Exercise aim: Each line from the beginning of the entries below through the line that includes "remark: doubtful: the" must be returned exactly as given.

Given entries:
L12 Ag₃Au
functional: DFT-r2SCAN
remark: doubtful: it includes the strain energy of another functional's geometry
relative energy E_rel (reference: R-3m structure): -26.24 meV per atom

half-Heusler ScNiSb (space group F-43m)
functional: DFT (LDA)
remark: doubtful: the gap is so narrow that the bands may be inverted
electron effective mass: 0.82 m_0

trigonal Al₃PAs₂ (space group P3m1, #156), +0.5% (0001) biaxial strain
functional: HSE06@PBE
computed Eg: 2.08 eV

rhombohedral Al₃InO₆ (space group R-3, #148), at the lattice parameters of GaAl₃O₆
functional: DFT-r2SCAN
c33: 416.4 GPa
c44: 100.4 GPa
Poisson's ratio (Hill): 0.281
polycrystalline longitudinal sound velocity: 9.305 km s⁻¹
polycrystalline transverse sound velocity: 5.136 km s⁻¹
elastic Debye temperature θD: 811.5 K

B2 RuAl (space group Pm-3m), +2.4% biaxial strain in the (001) plane
functional: DFT-PBE
wavenumber of the lowest-lying optical phonon at the Brillouin zone centre (negative if imaginary): 288.8 cm-1

rock-salt MgS (space group Fm-3m), +3% biaxial strain in the (001) plane
functional: GW (G₀W₀@PBE)
computed Eg: 3.91 eV

Sc4HgPb (space group P-6m2)
functional: DFT (LDA)
remark: doubtful: it includes the strain energy of another functional's geometry
heat of formation: -0.46 eV atom⁻¹

In3AlB2N6 (space group P31m)
functional: DFT (LDA)
atomic volume: 10.8 Å3/atom

monoclinic NbLuSe₆ (space group Pm, #6)
functional: DFT-PBEsol
remark: doubtful: it includes the strain energy of another functional's geometry
heat of formation: -0.89 eV atom⁻¹

hexagonal TiAs (space group P6₃/mmc, #194), -1% (0001) biaxial strain
functional: PET-OMat-S (machine-learned potential)
strain energy Es: 1.764 meV per atom
average in-plane stress (tensile positive): -1.633 GPa

β-brass (ZnCu) (space group Pm-3m, #221)
functional: DFT-PBE
remark: without LO-TO splitting
maximum zone-center phonon frequency (no LO-TO splitting): 195 cm-1

monoclinic CoRuB₂ (space group P2₁/m, #11), at the lattice parameters of FeCoB₂
functional: DFT-PBE
density of states within about 0.2 eV of the Fermi energy: 0.714 states/eV per atom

Computed values

| compound | symmetry | system | theory | density of states within about 0.2 eV of the Fermi energy [states/eV per atom] | average in-plane stress (σxx + σyy)/2 (tensile > 0) [GPa] |
|---|---|---|---|---|---|
| Ni2AgCu2Al5 | No. 12 | +2.4% biaxial strain in the (010) plane, other dimensions held | GGA-PBEsol | 0.300 | 6.278 |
First-principles data

RPBE gives Ti at the [1-100](11-21) STGB in hcp Ru (tilt axis [1-100], boundary plane (11-21)) (solute coverage of one atom per 0.84 nm²) (remark: the same calculation in r2SCAN missed its lab check) a segregation energy from a substitutional site in bulk Ru (negative if bound) (most stable site) of -0.39 eV.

tetragonal Pb2SnTiO6 (space group P4mm), at 6 GPa by LAK => volume 13.0 Å³/atom
orthorhombic Sc2InAl2N5 (space group Imm2), Imm2 order with 37% unlike pairs by hybrid DFT (HSE06) => calculated band gap 2.55 eV
rhombohedral Pb4S3Se (space group R-3m), -4.5% biaxial strain in the (0001) plane by hybrid DFT (HSE06) => calculated band gap 0.00 eV
thortveitite (Sc2Si2O7) (space group C2/m), -2% biaxial strain in the (001) plane by DFT-PBE => mean electron mass 2.07 m_e
gamma-Si3N4, at 4.5 GPa by DFT (LDA) => calculated band gap 3.32 eV; vs measured: Si3N4 (γ, spinel, Fd-3m) at ambient pressure: band gap 5.05 eV
hexagonal Na2V3S6Te (space group P-62m) by DFT (r2SCAN) => energy of formation -1.10 eV/atom
tetragonal MnO2 (space group P4_2nm), +2% biaxial strain in the (001) plane, other dimensions held by PET-OMat-S+D3(BJ) (machine-learned potential) => energy relative to the unstrained cell 9.548 meV/atom, mean in-plane stress, positive in tension 7.465 GPa
MgZnO2 (space group R-3m), -1.5% uniaxial strain along [0001] by PET-OMat-S+D3(BJ) (machine-learned potential) => energy relative to the unstrained cell 1.827 meV/atom, uniaxial stress, positive in tension -3.968 GPa
tetragonal Sr3TiO5 (space group I4/mcm) by rigid-ion Morse (force field) => volume 15.7 Å³/atom
trigonal Ga4Se3S (space group P3m1) by MACE-MPA-0+D3(BJ) (machine-learned potential) => lowest optical phonon at the zone centre (negative if imaginary) 21.90 cm⁻¹
stishovite (SiO2), at 2 GPa by DFT-PBEsol (remark: without LO-TO splitting) => top optical phonon 934 cm-1; vs measured: SiO2 (rutile (stishovite), P42/mnm) at ambient pressure: highest zone-centre phonon 967 cm⁻¹ (Raman scattering)
monoclinic CuCrO2 (space group C2/m) by DFT-PBEsol => calculated band gap 1.17 eV; vs measured: CuCrO2 (R-3m): band gap 3.2 eV
cubic LiSrTiH6 (space group F-43m) by hybrid DFT (HSE06) => net moment 0.11 μB/atom
cubic S (space group Pm-3m) by PET-OMat-S (machine-learned potential) => volume 17.2 Å³/atom; vs measured: S (Fddd): volume 25.76 Å³/atom (298 K, diffraction)
tetragonal ZrTiSe4 (space group P-4m2) by PW91 (remark: doubtful: it includes the strain energy of another functional's geometry) => energy of formation -0.91 eV/atom
trigonal CuSb2GaSe5 (space group P3m1) by PET-OMat-S (machine-learned potential) (remark: doubtful: it includes the strain energy of another functional's geometry) => energy of formation -0.22 eV/atom
B2 LaZn, -3% biaxial strain in the (111) plane by DFT (LDA) => lowest optical phonon at the zone centre (negative if imaginary) 107.8 cm⁻¹
tetragonal ZrNbN2 (space group P4/mmm), +3.6% biaxial strain in the (001) plane, other dimensions held by MACE-MPA-0 (machine-learned potential) => energy relative to the unstrained cell 54.30 meV/atom, mean in-plane stress, positive in tension 18.31 GPa
cubic SiGa (space group F-43m) by SevenNet-0 (machine-learned potential) => volume 22.4 Å³/atom
cubic BaCl2 by DFT (r2SCAN) => Poisson's ratio (Hill average) 0.328, longitudinal speed of sound in a polycrystal 3.779 km/s, transverse speed of sound in a polycrystal 1.911 km/s, elastic Debye temperature 198.5 K
monoclinic YGaAl2N4 (space group C2/m), -1% uniaxial strain along [100] by DFT (r2SCAN) => calculated band gap 2.38 eV
orthorhombic InGaAl2Sb4 (space group Pmm2), at 4 GPa by DFT-PBEsol => hole mass (harmonic mean over directions) 0.131 m_e
orthorhombic TaVO4 (space group Cmmm) by DFT (LDA) => net moment 0.31 μB/atom
orthorhombic PtPdZn2 (space group Pmmm) by DFT-PBEsol => lowest optical phonon at the zone centre (negative if imaginary) 95.53 cm⁻¹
formula, symmetry, method, remark, electronic density of states near the Fermi level (within about 0.4 eV) [states/eV per atom]
MnS2 (manganese disulphide), Pa-3, r²SCAN, "doubtful: the average over energy may be far from the value at the Fermi level itself, and can even change the other way", 0.185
First-principles data

[HSE06] Mg3MoN4 (magnesium molybdenum nitride) (Pmn21): lattice constant a = 6.712 Å, lattice constant b = 5.804 Å, lattice constant c = 5.226 Å, density = 3.669 g/cm³, mean distance to the nearest neighbour = 1.927 Å
[HSE06] Mg3HgTe4 (P-43m), at 2 GPa: lattice constant a = 6.385 Å, density = 5.001 g/cm³, mean distance to the nearest neighbour = 2.758 Å, shortest distance from Mg to its first shell of neighbours = 2.751 Å, longest distance from Mg to its first shell of neighbours = 2.751 Å, change in volume = -4.667 %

DFT results

RPBE-D3//r2SCAN+rVV10 predicts that HBr adsorbed on hydroxylated α-quartz SiO2(0001) with 9.7 geminal OH groups per nm² (not dissociated, surface concentration 0.70E14 cm-2) (remark: the same calculation in r2SCAN+rVV10 missed its lab check) has an electronic adsorption energy ΔE_ads, exothermic negative of -0.23 eV.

{"compound": "monoclinic IGZO", "space_group": "P2/m", "system": "Li_Zn-V_O pair, Ga and Zn ordered in rows, charge 0, spin 1/2, on the O site with 3 In and 1 Zn at a mean 2.12 Å, about Cs symmetry, nucleus: Li with 4 O at 1.91 to 2.00 Å, part of the defect, 3.93 Å from the atom with the most spin", "method": "hybrid DFT (HSE06)", "remark": "this charge is never the stable one", "⁷Li principal hyperfine coupling constant of smallest magnitude [MHz]": -0.38, "⁷Li A-tensor eigenvalue with the second-largest absolute value [MHz]": -0.40, "⁷Li principal hyperfine coupling constant of largest magnitude [MHz]": 1.88}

PBEsol run on Cu7LiO4 [No. 12] finished: mean Cu-site bond distance (CN = 2) = 1.832 Å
DFT results

* CsMgP in P4/nmm: HSE06 calculated electronic band gap 2.05 eV
* SrCu2GeSe4 in P3121: r2SCAN+rVV10 formation energy per atom -0.80 eV per atom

Simulation summary

| Compound | Symmetry | Case | Functional | Remark | Theoretical smallest direct gap [eV] |
|---|---|---|---|---|---|
| MgCN2 | - | (11-20) thin film, about 8 Å thick, with Cd for the outermost Mg | DFT-r2SCAN | - | 3.186 |
| (010) Al5PAsSb3 surface | #44 | 6.3 Å film | DFT-HSE06 | - | 0.860 |
| (110) GaNbO4 surface | #109 | 7.0 Å film | r2SCAN+rVV10 | - | 3.430 |
| (11-20) In4N3As surface | #156 | 5.5 Å film | HISS | - | 1.365 |
| (11-20) CdHg4Se2Te3 surface | #160 | 9.0 Å film | HSE12s | doubtful: the cells may differ in a second way, such as a distortion that only some of them made, so their differences needn't come from the stated change | 1.449 |
| BaAgInP2 | #12 | - | DFT-HSE06 | - | 0.798 |
| (100) ordered InCl0.6I0.4 surface | #12 | 19.0 Å film | SCAN+rVV10 | - | 1.965 |
| (110) Pb2Ti3O8 surface | #12 | 16.0 Å film | HISS | - | 4.246 |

Simulation summary

[HSE06 hybrid DFT] InGa4P5 [R3m]: computed E_g^dir = 2.012 eV
[HSE06 hybrid DFT] Ag₂In₂TeS₃ [C2, no. 5]: computed E_g^dir = 1.295 eV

DFT results

| Crystal | Space group | System | Method | Calculated bandgap [eV] |
|---|---|---|---|---|
| rhombohedral In4Se3S | R3m | -0.5% uniaxial strain along [11-20] | HSE06+D3(BJ) | 1.28 |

First-principles data

crystal  symmetry  functional  result
Ag5AtF4  C2/m, No. 12  r2SCAN  average Bader volume of Ag 17.9 Å³; average Bader volume of At 31.9 Å³; average Bader volume of F 12.2 Å³
Sc2ZrPd4Si4  Immm, No. 71  r2SCAN  average Bader volume of Sc 10.5 Å³; average Bader volume of Zr 15.5 Å³; average Bader volume of Pd 18.6 Å³; average Bader volume of Si 16.4 Å³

rev-vdW-DF2 gives Pb substituting for Sn in CaPd2Sn (P63/mmc) (1 in 8) (remark: doubtful: it includes the strain energy of another functional's geometry) a substitution energy of 0.6 eV.
HSE06+D3 predicts that a neutral vacancy on the bromine sublattice in HgC₄N₂H₄Br₂ (C2/m) (supercell of 26 atoms) has a mean radial displacement of the defect's first coordination shell (positive outward) of -0.031 Å and a greatest distance moved by any host atom of 0.499 Å.
PET-OMAD-S (machine-learned potential) predicts that NaCdAs (F-43m) has a Voigt–Reuss–Hill shear modulus of 23.89 GPa, a VRH Young's modulus of 60.26 GPa, an elastic modulus C11 of 75.99 GPa, an elastic modulus C12 of 25.01 GPa, an elastic modulus C44 of 22.89 GPa and a VRH Poisson's ratio of 0.261.
r²SCAN gives SrTiPt₂Al (I-4m2) an average DOS within approximately ±0.4 eV of the Fermi level of 0.867 states/eV per atom.
HSEsol gives a (110) slab of Cu₄As (I4/m) (12.3 Å thick layer) a calculated E_gap of 0.0 eV.
HSE06+D3(BJ) gives Sn4PtS8Se2 (P3m1) a calculated largest energy gap near the Fermi level of 1.061 eV and a calculated HOMO-LUMO gap of 1.061 eV.
r²SCAN predicts that Zr₈C₂SO (C2/m) has a formation enthalpy of -1.1 eV atom⁻¹.
r²SCAN+D3(BJ) predicts that a 2D sheet of ZrTi₂SnSe₈ (C2/m) (1 ML) has a formation enthalpy of -1.0 eV atom⁻¹.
DFT results

According to GGA-PBEsol, monoclinic Be2Zn2TeSe3 [Pm] ((100)-plane biaxial strain: +2%) has a total (electronic + ionic) dielectric constant of 9.7.
According to AM05, orthorhombic SrPdZn2In [Imm2] has a cell volume per atom of 21.3 Å3/atom.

When V2Pt2SSe7 [#156] is calculated with DFT-LDA (remark: doubtful: it includes the strain energy of another functional's geometry), the energy of formation is -0.50 eV per atom.
When TiTaCN [P3m1] is calculated with GGA-PBE, the energy of formation is -0.75 eV per atom.
When GaBSb2 [#160] is calculated with GGA-PBEsol, the energy of formation is 0.30 eV per atom.
We ran rSCAN on Ag3SBr [#146] (remark: doubtful: it includes the strain energy of another functional's geometry) and found that its energy of formation is -0.28 eV per atom.
When TaNbO5 [#10] is calculated with rSCAN (remark: doubtful: it includes the strain energy of another functional's geometry), the energy of formation is -2.93 eV per atom.
Experimentally, CuSe (P63/mmc) has a formation enthalpy of -39.5 kJ/mol (298 K). We ran PBE+D3(BJ) on klockmannite CuSe and found that its energy of formation is -0.06 eV per atom.
When CuGaSeTe [#8] is calculated with PBE+SOC (remark: doubtful: it includes the strain energy of another functional's geometry), the energy of formation is -0.08 eV per atom.
When AgLiBi2O6 [#146] is calculated with PBEsol+D3(BJ), the energy of formation is -0.99 eV per atom.
In experiments on ZrC (Fm-3m), the formation enthalpy is -48.5 kcal/mol (298 K). When ZrC [#166] is calculated with AM05, the energy of formation is 0.23 eV per atom.
We ran SevenNet-0 (machine-learned potential) on ordered Mg0.5Zn0.5S [#166] and found that its energy of formation is -0.95 eV per atom.
When W2Co3Si [#194] is calculated with GGA-PBE, the energy of formation is -0.29 eV per atom.
We ran revPBE on ordered Mg0.5Zn0.5O [#160] (remark: doubtful: it includes the strain energy of another functional's geometry) and found that its energy of formation is -1.87 eV per atom.
We ran AM05 on SnSi4Ge5 [I-4] (remark: doubtful: it includes the strain energy of another functional's geometry) and found that its energy of formation is 0.03 eV per atom.
We ran revTPSS on ordered TiGe0.25Si1.75 [#5] (remark: doubtful: it includes the strain energy of another functional's geometry) and found that its energy of formation is -0.70 eV per atom.
When ordered Mg0.4Cd0.6O [#44] is calculated with optB88-vdW, the energy of formation is -1.91 eV per atom.
We ran rVV10 on CdNiCl4 [#12] and found that its energy of formation is -1.04 eV per atom.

r²SCAN ΔSCF on r²SCAN+rVV10 geometries run on clean amorphous Al2O3 surface, surface O atom (bonded to 2 Al; 3.7 Å below the adsorbate-free surface's top heavy atom) beside reacted H2O (split into OH (on Al) and H (on O)), adsorbed at an areal density of 0.90/nm² (remark: one small patch, and a learned potential made the glass; other products may be lower) finished: BE(O 1s) relative to E_vac of the surface prior to adsorption (single-line experimental calibration) = 535.55 eV, O 1s binding energy shift relative to the substrate peak = -1.32 eV, initial-state component of the O 1s binding energy shift with respect to the substrate line = -1.27 eV, final-state component of the O 1s CLS (referenced to the substrate line) = -0.05 eV
rev-vdW-DF2 run on CHCHO(ads) → HCO(ads) + CH(ads) on Ru(10-11) (remark: not checked against measurements) finished: ΔEr (each adsorbed species calculated separately) = -0.90 eV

Task solution:
L12 Ag₃Au
functional: DFT-r2SCAN
remark: doubtful: it includes the strain energy of another functional's geometry
relative energy E_rel (reference: R-3m structure): -26.24 meV per atom

half-Heusler ScNiSb (space group F-43m)
functional: DFT (LDA)
remark: doubtful: the gap is so narrow that the bands may be inverted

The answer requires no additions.